Until 80 years ago, Porlock used to harvest oysters and mussels off the coast of the weir.
Now volunteers want to revive the tradition in the hope of encouraging economic growth in the area.
Porlock Futures, a sub-committee of Porlock Parish Council, is a group trying to create jobs in the village, particularly for younger people, and as Porlock is within the Exmoor National Park restrictions and guidelines must be followed.
When the group was approached with the idea of setting up oyster farms, its members were hooked.
Alan Wright, parish council chairman and a member of Porlock Futures, said the group has been working on the plan for almost ten months.
He said: “Shellfish farming is a great idea on so many levels.
“There’s linkage to the history of the area and the farming has a low environmental impact.
“It’s very complicated because you have to contact a lot of different bodies before you can really go ahead with anything.
“We first spoke to a fishery in Devon who were extremely helpful and said what we were doing made sense.
“They put us in touch with the Shellfish Association of Great Britain, who were also extremely helpful and have helped us with our research.”
The group has secured £17,000 in funding from the Exmoor National Park Authority, the parish council and the Shellfish Association to fund a trial which will see the planting of oysters and mussels sourced from Cornwall, and then monitoring them over a year.

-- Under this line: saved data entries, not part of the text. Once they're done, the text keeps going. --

Relaxed structures: Ba2IrO4

A uniaxial stress strained Ba2IrO4 along [110]. Positive strain is tensile. The atoms and the rest of the lattice relaxed, so that the only stress is the imposed one.

Ba2IrO4 (I4/mmm), relaxed in LDA (Quantum ESPRESSO):
{"group": "I4/mmm", "cell": {"a": 3.958, "c": 13.135}, "sites": [["Ba", "4e", 0, 0, 0.3543], ["Ir", "2a", 0, 0, 0], ["O", "4c", 0, 0.5, 0], ["O", "4e", 0, 0, 0.155]]}

Ba2IrO4 (I4/mmm), relaxed in TM (VASP):
{"group": "I4/mmm", "cell": {"a": 4.021, "c": 13.292}, "sites": [["Ba", "4e", 0, 0, 0.3552], ["Ir", "2a", 0, 0, 0], ["O", "4c", 0, 0.5, 0], ["O", "4e", 0, 0, 0.1558]]}

Ba2IrO4 (I4/mmm), relaxed in optB88-vdW (CP2K):
{"group": "I4/mmm", "cell": {"a": 4.051, "c": 13.542}, "sites": [["Ba", "4e", 0, 0, 0.3547], ["Ir", "2a", 0, 0, 0], ["O", "4c", 0, 0.5, 0], ["O", "4e", 0, 0, 0.154]]}

Ba2IrO4 (I4/mmm), -0.5% uniaxial strain along [110], relaxed in r2SCAN (our DFT code):
{"group": "Fmmm", "cell": {"a": 5.643, "b": 5.684, "c": 13.368}, "sites": [["Ba", "8i", 0, 0, 0.3548], ["Ir", "4a", 0, 0, 0], ["O", "8e", 0.25, 0.25, 0], ["O", "8i", 0, 0, 0.1542]]}

Ba2IrO4 (I4/mmm), -0.5% uniaxial strain along [110], relaxed in PBEsol (our DFT code):
{"group": "Fmmm", "cell": {"a": 5.603, "b": 5.646, "c": 13.207}, "sites": [["Ba", "8i", 0, 0, 0.3546], ["Ir", "4a", 0, 0, 0], ["O", "8e", 0.25, 0.25, 0], ["O", "8i", 0, 0, 0.1552]]}

Ba2IrO4 (I4/mmm), -0.5% uniaxial strain along [110], relaxed in TM (VASP):
{"group": "Fmmm", "cell": {"a": 5.659, "b": 5.701, "c": 13.302}, "sites": [["Ba", "8i", 0, 0, 0.3552], ["Ir", "4a", 0, 0, 0], ["O", "8e", 0.25, 0.25, 0], ["O", "8i", 0, 0, 0.1558]]}

Ba2IrO4 (I4/mmm), -0.5% uniaxial strain along [110], relaxed in HSE06 (our DFT code):
{"group": "Fmmm", "cell": {"a": 5.606, "b": 5.647, "c": 13.361}, "sites": [["Ba", "8i", 0, 0, 0.3549], ["Ir", "4a", 0, 0, 0], ["O", "8e", 0.25, 0.25, 0], ["O", "8i", 0, 0, 0.1536]]}

Ba2IrO4 (I4/mmm), -1% uniaxial strain along [110], relaxed in r2SCAN (our DFT code):
{"group": "Fmmm", "cell": {"a": 5.615, "b": 5.696, "c": 13.38}, "sites": [["Ba", "8i", 0, 0, 0.3548], ["Ir", "4a", 0, 0, 0], ["O", "8e", 0.25, 0.25, 0], ["O", "8i", 0, 0, 0.1541]]}

Ba2IrO4 (I4/mmm), -1% uniaxial strain along [110], relaxed in PBEsol (our DFT code):
{"group": "Fmmm", "cell": {"a": 5.575, "b": 5.658, "c": 13.217}, "sites": [["Ba", "8i", 0, 0, 0.3546], ["Ir", "4a", 0, 0, 0], ["O", "8e", 0.25, 0.25, 0], ["O", "8i", 0, 0, 0.1552]]}

Ba2IrO4 (I4/mmm), -1% uniaxial strain along [110], relaxed in TM (VASP):
{"group": "Fmmm", "cell": {"a": 5.63, "b": 5.715, "c": 13.312}, "sites": [["Ba", "8i", 0, 0, 0.3551], ["Ir", "4a", 0, 0, 0], ["O", "8e", 0.25, 0.25, 0], ["O", "8i", 0, 0, 0.1557]]}

Ba2IrO4 (I4/mmm), -1% uniaxial strain along [110], relaxed in HSE06 (our DFT code):
{"group": "Fmmm", "cell": {"a": 5.578, "b": 5.659, "c": 13.374}, "sites": [["Ba", "8i", 0, 0, 0.3548], ["Ir", "4a", 0, 0, 0], ["O", "8e", 0.25, 0.25, 0], ["O", "8i", 0, 0, 0.1535]]}

Ba2IrO4 (I4/mmm), -1.5% uniaxial strain along [110], relaxed in r2SCAN (our DFT code):
{"group": "Fmmm", "cell": {"a": 5.587, "b": 5.709, "c": 13.393}, "sites": [["Ba", "8i", 0, 0, 0.3548], ["Ir", "4a", 0, 0, 0], ["O", "8e", 0.25, 0.25, 0], ["O", "8i", 0, 0, 0.154]]}

Ba2IrO4 (I4/mmm), -1.5% uniaxial strain along [110], relaxed in PBEsol (our DFT code):
{"group": "Fmmm", "cell": {"a": 5.547, "b": 5.672, "c": 13.228}, "sites": [["Ba", "8i", 0, 0, 0.3546], ["Ir", "4a", 0, 0, 0], ["O", "8e", 0.25, 0.25, 0], ["O", "8i", 0, 0, 0.1551]]}

Ba2IrO4 (I4/mmm), -1.5% uniaxial strain along [110], relaxed in LDA (Quantum ESPRESSO):
{"group": "Fmmm", "cell": {"a": 5.514, "b": 5.639, "c": 13.167}, "sites": [["Ba", "8i", 0, 0, 0.3542], ["Ir", "4a", 0, 0, 0], ["O", "8e", 0.25, 0.25, 0], ["O", "8i", 0, 0, 0.1548]]}

Ba2IrO4 (I4/mmm), -1.5% uniaxial strain along [110], relaxed in TM (VASP):
{"group": "Fmmm", "cell": {"a": 5.602, "b": 5.729, "c": 13.323}, "sites": [["Ba", "8i", 0, 0, 0.3551], ["Ir", "4a", 0, 0, 0], ["O", "8e", 0.25, 0.25, 0], ["O", "8i", 0, 0, 0.1557]]}

Ba2IrO4 (I4/mmm), -1.5% uniaxial strain along [110], relaxed in HSE06 (our DFT code):
{"group": "Fmmm", "cell": {"a": 5.55, "b": 5.671, "c": 13.387}, "sites": [["Ba", "8i", 0, 0, 0.3548], ["Ir", "4a", 0, 0, 0], ["O", "8e", 0.25, 0.25, 0], ["O", "8i", 0, 0, 0.1535]]}

Ba2IrO4 (I4/mmm), -1.5% uniaxial strain along [110], relaxed in optB88-vdW (CP2K):
{"group": "Fmmm", "cell": {"a": 5.643, "b": 5.763, "c": 13.579}, "sites": [["Ba", "8i", 0, 0, 0.3546], ["Ir", "4a", 0, 0, 0], ["O", "8e", 0.25, 0.25, 0], ["O", "8i", 0, 0, 0.1538]]}

Ba2IrO4 (I4/mmm), -1.5% uniaxial strain along [110], other dimensions held, relaxed in r2SCAN (our DFT code):
{"group": "Fmmm", "cell": {"a": 5.587, "b": 5.672, "c": 13.356}, "sites": [["Ba", "8i", 0, 0, 0.3545], ["Ir", "4a", 0, 0, 0], ["O", "8e", 0.25, 0.25, 0], ["O", "8i", 0, 0, 0.1544]]}

Ba2IrO4 (I4/mmm), -1.5% uniaxial strain along [110], other dimensions held, relaxed in PBEsol (our DFT code):
{"group": "Fmmm", "cell": {"a": 5.547, "b": 5.631, "c": 13.195}, "sites": [["Ba", "8i", 0, 0, 0.3543], ["Ir", "4a", 0, 0, 0], ["O", "8e", 0.25, 0.25, 0], ["O", "8i", 0, 0, 0.1554]]}

Ba2IrO4 (I4/mmm), -1.5% uniaxial strain along [110], other dimensions held, relaxed in TM (VASP):
{"group": "Fmmm", "cell": {"a": 5.602, "b": 5.687, "c": 13.293}, "sites": [["Ba", "8i", 0, 0, 0.3548], ["Ir", "4a", 0, 0, 0], ["O", "8e", 0.25, 0.25, 0], ["O", "8i", 0, 0, 0.1559]]}

Ba2IrO4 (I4/mmm), -1.5% uniaxial strain along [110], other dimensions held, relaxed in HSE06 (our DFT code):
{"group": "Fmmm", "cell": {"a": 5.55, "b": 5.635, "c": 13.347}, "sites": [["Ba", "8i", 0, 0, 0.3544], ["Ir", "4a", 0, 0, 0], ["O", "8e", 0.25, 0.25, 0], ["O", "8i", 0, 0, 0.1539]]}

Relaxed structures: TaRu3B

In TaRu3B, one Ta atom in 8 was replaced by Nb, Mo or W. All runs used one cell of 40 atoms, in which the atoms and the lattice relaxed.

TaRu3B (Pm-3m), relaxed in r2SCAN+D3(BJ):
{"group": "Pm-3m", "cell": {"a": 4.028}, "sites": [["B", "1b", 0.5, 0.5, 0.5], ["Ru", "3c", 0, 0.5, 0.5], ["Ta", "1a", 0, 0, 0]]}

TaRu3B (Pm-3m), relaxed in HSE12:
{"group": "Pm-3m", "cell": {"a": 4.015}, "sites": [["B", "1b", 0.5, 0.5, 0.5], ["Ru", "3c", 0, 0.5, 0.5], ["Ta", "1a", 0, 0, 0]]}

TaRu3B (Pm-3m), relaxed in HSE06:
{"group": "Pm-3m", "cell": {"a": 4.022}, "sites": [["B", "1b", 0.5, 0.5, 0.5], ["Ru", "3c", 0, 0.5, 0.5], ["Ta", "1a", 0, 0, 0]]}

Nb substituting for Ta in TaRu3B (Pm-3m), 1 in 8, relaxed in r2SCAN:
{"group": "Pm-3m", "cell": {"a": 8.086}, "sites": [["B", "8g", 0.2499, 0.2499, 0.2499], ["Nb", "1a", 0, 0, 0], ["Ru", "12i", 0, 0.2503, 0.2503], ["Ru", "12j", 0.2501, 0.2501, 0.5], ["Ta", "1b", 0.5, 0.5, 0.5], ["Ta", "3c", 0, 0.5, 0.5], ["Ta", "3d", 0, 0, 0.5]]}

Nb substituting for Ta in TaRu3B (Pm-3m), 1 in 8, relaxed in PBEsol:
{"group": "Pm-3m", "cell": {"a": 8.053}, "sites": [["B", "8g", 0.2499, 0.2499, 0.2499], ["Nb", "1a", 0, 0, 0], ["Ru", "12i", 0, 0.2502, 0.2502], ["Ru", "12j", 0.2501, 0.2501, 0.5], ["Ta", "1b", 0.5, 0.5, 0.5], ["Ta", "3c", 0, 0.5, 0.5], ["Ta", "3d", 0, 0, 0.5]]}

Nb substituting for Ta in TaRu3B (Pm-3m), 1 in 8, relaxed in r2SCAN+D3(BJ):
{"group": "Pm-3m", "cell": {"a": 8.058}, "sites": [["B", "8g", 0.2499, 0.2499, 0.2499], ["Nb", "1a", 0, 0, 0], ["Ru", "12i", 0, 0.2503, 0.2503], ["Ru", "12j", 0.2501, 0.2501, 0.5], ["Ta", "1b", 0.5, 0.5, 0.5], ["Ta", "3c", 0, 0.5, 0.5], ["Ta", "3d", 0, 0, 0.5]]}

Nb substituting for Ta in TaRu3B (Pm-3m), 1 in 8, relaxed in HSE06:
{"group": "Pm-3m", "cell": {"a": 8.044}, "sites": [["B", "8g", 0.2499, 0.2499, 0.2499], ["Nb", "1a", 0, 0, 0], ["Ru", "12i", 0, 0.2501, 0.2501], ["Ru", "12j", 0.2501, 0.2501, 0.5], ["Ta", "1b", 0.5, 0.5, 0.5], ["Ta", "3c", 0, 0.5, 0.5], ["Ta", "3d", 0, 0, 0.5]]}

Mo substituting for Ta in TaRu3B (Pm-3m), 1 in 8, relaxed in r2SCAN:
{"group": "Pm-3m", "cell": {"a": 8.078}, "sites": [["B", "8g", 0.2502, 0.2502, 0.2502], ["Mo", "1a", 0, 0, 0], ["Ru", "12i", 0, 0.2474, 0.2474], ["Ru", "12j", 0.2496, 0.2496, 0.5], ["Ta", "1b", 0.5, 0.5, 0.5], ["Ta", "3c", 0, 0.5, 0.5], ["Ta", "3d", 0, 0, 0.5]]}

Mo substituting for Ta in TaRu3B (Pm-3m), 1 in 8, relaxed in PBEsol:
{"group": "Pm-3m", "cell": {"a": 8.047}, "sites": [["B", "8g", 0.2502, 0.2502, 0.2502], ["Mo", "1a", 0, 0, 0], ["Ru", "12i", 0, 0.2473, 0.2473], ["Ru", "12j", 0.2496, 0.2496, 0.5], ["Ta", "1b", 0.5, 0.5, 0.5], ["Ta", "3c", 0, 0.5, 0.5], ["Ta", "3d", 0, 0, 0.5]]}

Mo substituting for Ta in TaRu3B (Pm-3m), 1 in 8, relaxed in r2SCAN+D3(BJ):
{"group": "Pm-3m", "cell": {"a": 8.051}, "sites": [["B", "8g", 0.2502, 0.2502, 0.2502], ["Mo", "1a", 0, 0, 0], ["Ru", "12i", 0, 0.2474, 0.2474], ["Ru", "12j", 0.2496, 0.2496, 0.5], ["Ta", "1b", 0.5, 0.5, 0.5], ["Ta", "3c", 0, 0.5, 0.5], ["Ta", "3d", 0, 0, 0.5]]}

Mo substituting for Ta in TaRu3B (Pm-3m), 1 in 8, relaxed in HSE06:
{"group": "Pm-3m", "cell": {"a": 8.036}, "sites": [["B", "8g", 0.2502, 0.2502, 0.2502], ["Mo", "1a", 0, 0, 0], ["Ru", "12i", 0, 0.2471, 0.2471], ["Ru", "12j", 0.2496, 0.2496, 0.5], ["Ta", "1b", 0.5, 0.5, 0.5], ["Ta", "3c", 0, 0.5, 0.5], ["Ta", "3d", 0, 0, 0.5]]}

W substituting for Ta in TaRu3B (Pm-3m), 1 in 8, relaxed in r2SCAN:
{"group": "Pm-3m", "cell": {"a": 8.078}, "sites": [["B", "8g", 0.2504, 0.2504, 0.2504], ["Ru", "12i", 0, 0.2469, 0.2469], ["Ru", "12j", 0.2494, 0.2494, 0.5], ["Ta", "1b", 0.5, 0.5, 0.5], ["Ta", "3c", 0, 0.5, 0.5], ["Ta", "3d", 0, 0, 0.5], ["W", "1a", 0, 0, 0]]}

W substituting for Ta in TaRu3B (Pm-3m), 1 in 8, relaxed in PBEsol:
{"group": "Pm-3m", "cell": {"a": 8.046}, "sites": [["B", "8g", 0.2504, 0.2504, 0.2504], ["Ru", "12i", 0, 0.2469, 0.2469], ["Ru", "12j", 0.2494, 0.2494, 0.5], ["Ta", "1b", 0.5, 0.5, 0.5], ["Ta", "3c", 0, 0.5, 0.5], ["Ta", "3d", 0, 0, 0.5], ["W", "1a", 0, 0, 0]]}

W substituting for Ta in TaRu3B (Pm-3m), 1 in 8, relaxed in r2SCAN+D3(BJ):
{"group": "Pm-3m", "cell": {"a": 8.05}, "sites": [["B", "8g", 0.2504, 0.2504, 0.2504], ["Ru", "12i", 0, 0.247, 0.247], ["Ru", "12j", 0.2494, 0.2494, 0.5], ["Ta", "1b", 0.5, 0.5, 0.5], ["Ta", "3c", 0, 0.5, 0.5], ["Ta", "3d", 0, 0, 0.5], ["W", "1a", 0, 0, 0]]}

W substituting for Ta in TaRu3B (Pm-3m), 1 in 8, relaxed in HSE12:
{"group": "Pm-3m", "cell": {"a": 8.022}, "sites": [["B", "8g", 0.2504, 0.2504, 0.2504], ["Ru", "12i", 0, 0.2468, 0.2468], ["Ru", "12j", 0.2494, 0.2494, 0.5], ["Ta", "1b", 0.5, 0.5, 0.5], ["Ta", "3c", 0, 0.5, 0.5], ["Ta", "3d", 0, 0, 0.5], ["W", "1a", 0, 0, 0]]}

W substituting for Ta in TaRu3B (Pm-3m), 1 in 8, relaxed in HSE06:
{"group": "Pm-3m", "cell": {"a": 8.036}, "sites": [["B", "8g", 0.2504, 0.2504, 0.2504], ["Ru", "12i", 0, 0.2468, 0.2468], ["Ru", "12j", 0.2494, 0.2494, 0.5], ["Ta", "1b", 0.5, 0.5, 0.5], ["Ta", "3c", 0, 0.5, 0.5], ["Ta", "3d", 0, 0, 0.5], ["W", "1a", 0, 0, 0]]}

It will then be decided if the project will continue, and Mr Wright is hopeful that it will.
He said: “I’m really confident that we’ll set up a proper business in own right because it has worked here before.
“The bonus is that any money made will be used for social enterprise and setting up other community projects.”
So, how do you farm shellfish?
Mr Wright explained that oysters live underwater their whole lives until they are ready to distribute, while mussels are grown on poles because they have to be in an intertidal area.
As to why Porlock suddenly stopped producing oysters, he said: “Local legend has it that other oyster farms elsewhere in the country were in a bit of trouble before one night they came along and stole all the oysters from Porlock.
“Colchester gets the blame, but I’m not entirely sure!”
Residents Mr Wright has spoken to agree that the idea is a good one.
He said: “This is a serious project and one we really think will work.
“We’re on to the next stage, and the idea has been very popular as it really fits with Porlock’s heritage and history.”
It is hoped the trial will start in March.